DENNY'S ADB

Life in the Asian Development Bank.


Back in Third World Asia. All the excitement of the wild rush of development – the crushing crowds, hours in traffic jams to carefully observe new roads under construction, the air thick with the pungent smell of distant slash and burn agriculture, new factories sprouting in the rice paddies, and the deafening cacophony of new skyscrapers slowly thundering their way skyward. I love it. I hate it. I feel so much a part of it.

But, something is different this time. The Asian financial crisis has struck with an impact more devastating than a tropical typhoon. The irrepressible optimism of the people is dampened. All this developmental chaos used to be accepted as the price of progress, but now it is seen as a serious imbalance that must corrected. Everybody is proceeding with guarded optimism, but nobody has a magic formula yet.

Especially at the Asian Development Bank. ADB has traditionally been one of the engines of Asian economic growth. My job is to help American business win more of the some $5 billion in ADB funded developmental projects throughout Asia. I am passionate in the Cause. In the recent past, ADB was concerned mainly with infrastructure development – roads, ports, power plants, gas pipelines, water supply systems, telecommunications, railroads, irrigation systems, electric power transmission systems, etc. I am still active on infrastructure development and might find myself helping American companies make a few hundred million building a coal fired power plant on some pristine beach in Southern China. We are, however, increasingly emphasizing environmental projects and social projects. These days, I might also find myself assisting companies in doing reforestation projects in Indonesia, educational projects in Bangladesh targeted at women, waste water treatment facilities in India, legal training in Vietnam, etc. Great variety of projects.
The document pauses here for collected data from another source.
crystal; space group; case; functional; remark; formation energy with Fermi level in mid gap [eV]
Cd₂BeTe₂Se; Cmc2₁, orthorhombic; fluorine-on-tellurium substitution (F_Te), under the most favorable growth conditions for the defect; ML-r2SCAN+rVV10 with HSE06 band edges; further charges may be stable; 1.92
ordered SiSe₀.₅S₁.₅; Cm, monoclinic; fluorine-on-selenium substitution (F_Se), under the most favorable growth conditions for the defect; ML-r2SCAN+rVV10 with HSE06 band edges; further charges may be stable; 1.84
GaAgS₂; I4̄2d, tetragonal; missing silver atom (V_Ag), under the most favorable growth conditions for the defect; ML-r2SCAN+rVV10 with HSE06 band edges; further charges may be stable; -0.01
Mg₆GeO₈; Fm3̄m, cubic; iron-on-germanium substitution (Fe_Ge), under the most favorable growth conditions for the defect; ML-r2SCAN with HSE06 band edges; further charges may be stable; 0.53
La2TiO5; P21/c; interstitial H, in the growth that favours it most; ML-r2SCAN with HSE06 band edges; further charges may be stable; 0.55
GaAg₂BSe₄; I4̄, tetragonal; hafnium-on-gallium substitution (Hf_Ga), under the most favorable growth conditions for the defect; ML-r2SCAN with HSE06 band edges; further charges may be stable; 1.50
ZnPbO₂; Pnnm, orthorhombic; antisite zinc on the oxygen sublattice (Zn_O), under the most favorable growth conditions for the defect; ML-r2SCAN with HSE06 band edges; further charges may be stable; 2.49
ScTb₅N₆; C2/m, monoclinic; aluminum-on-scandium substitution (Al_Sc), under the most favorable growth conditions for the defect; ML-r2SCAN with HSE06 band edges; further charges may be stable; 1.77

1997 brought a major new role to ADB - financial sector restructuring and reform. ADB made a $4 billion financial sector loan to Korea alone at the end of 1997. Totally unprecedented. As I write this, the Bank is reviewing its entire three-year planned lending program. Hard decisions will be made. No easy answers are at hand. Especially for Indonesia.

Surprisingly, business on ADB projects has not been greatly effected. I find myself very busy assisting U.S. companies that regard ADB projects as the safe harbor in the storm. I spend most of my time walking the halls of the Bank trying to build my networks and do my deals. As only about 6 percent of ADB's projects are actually in Philippines, I need to travel around the region about a quarter of the time. I have already traveled to Hong Kong, Yunnan, Vietnam, Laos, Thailand, Bangladesh and India to get specific information about ADB funded projects for American companies and advocate for them. Traveling in Third World countries is sometimes more exhausting than exotic, but I have found my travels to the most rewarding part of my job. And there is a lot more ahead of me. The Asian Development Bank’s territory is actually much bigger than the "Asia" we normally speak of. It includes South Asia (India, Pakistan, Bangladesh, Sri Lanka, Nepal, Bhutan, & the Maldives), three Central Asian Republics (Kazakstan, Uzbekistan & Kyrgyzstan, and the Pacific Islands as well as East Asia and Southeast Asia.

ADB is a fascinating multinational organization. My colleagues here represent all of ADB's 56 member countries. They are Asia's finest. I feel lucky to be working with them in such interesting times.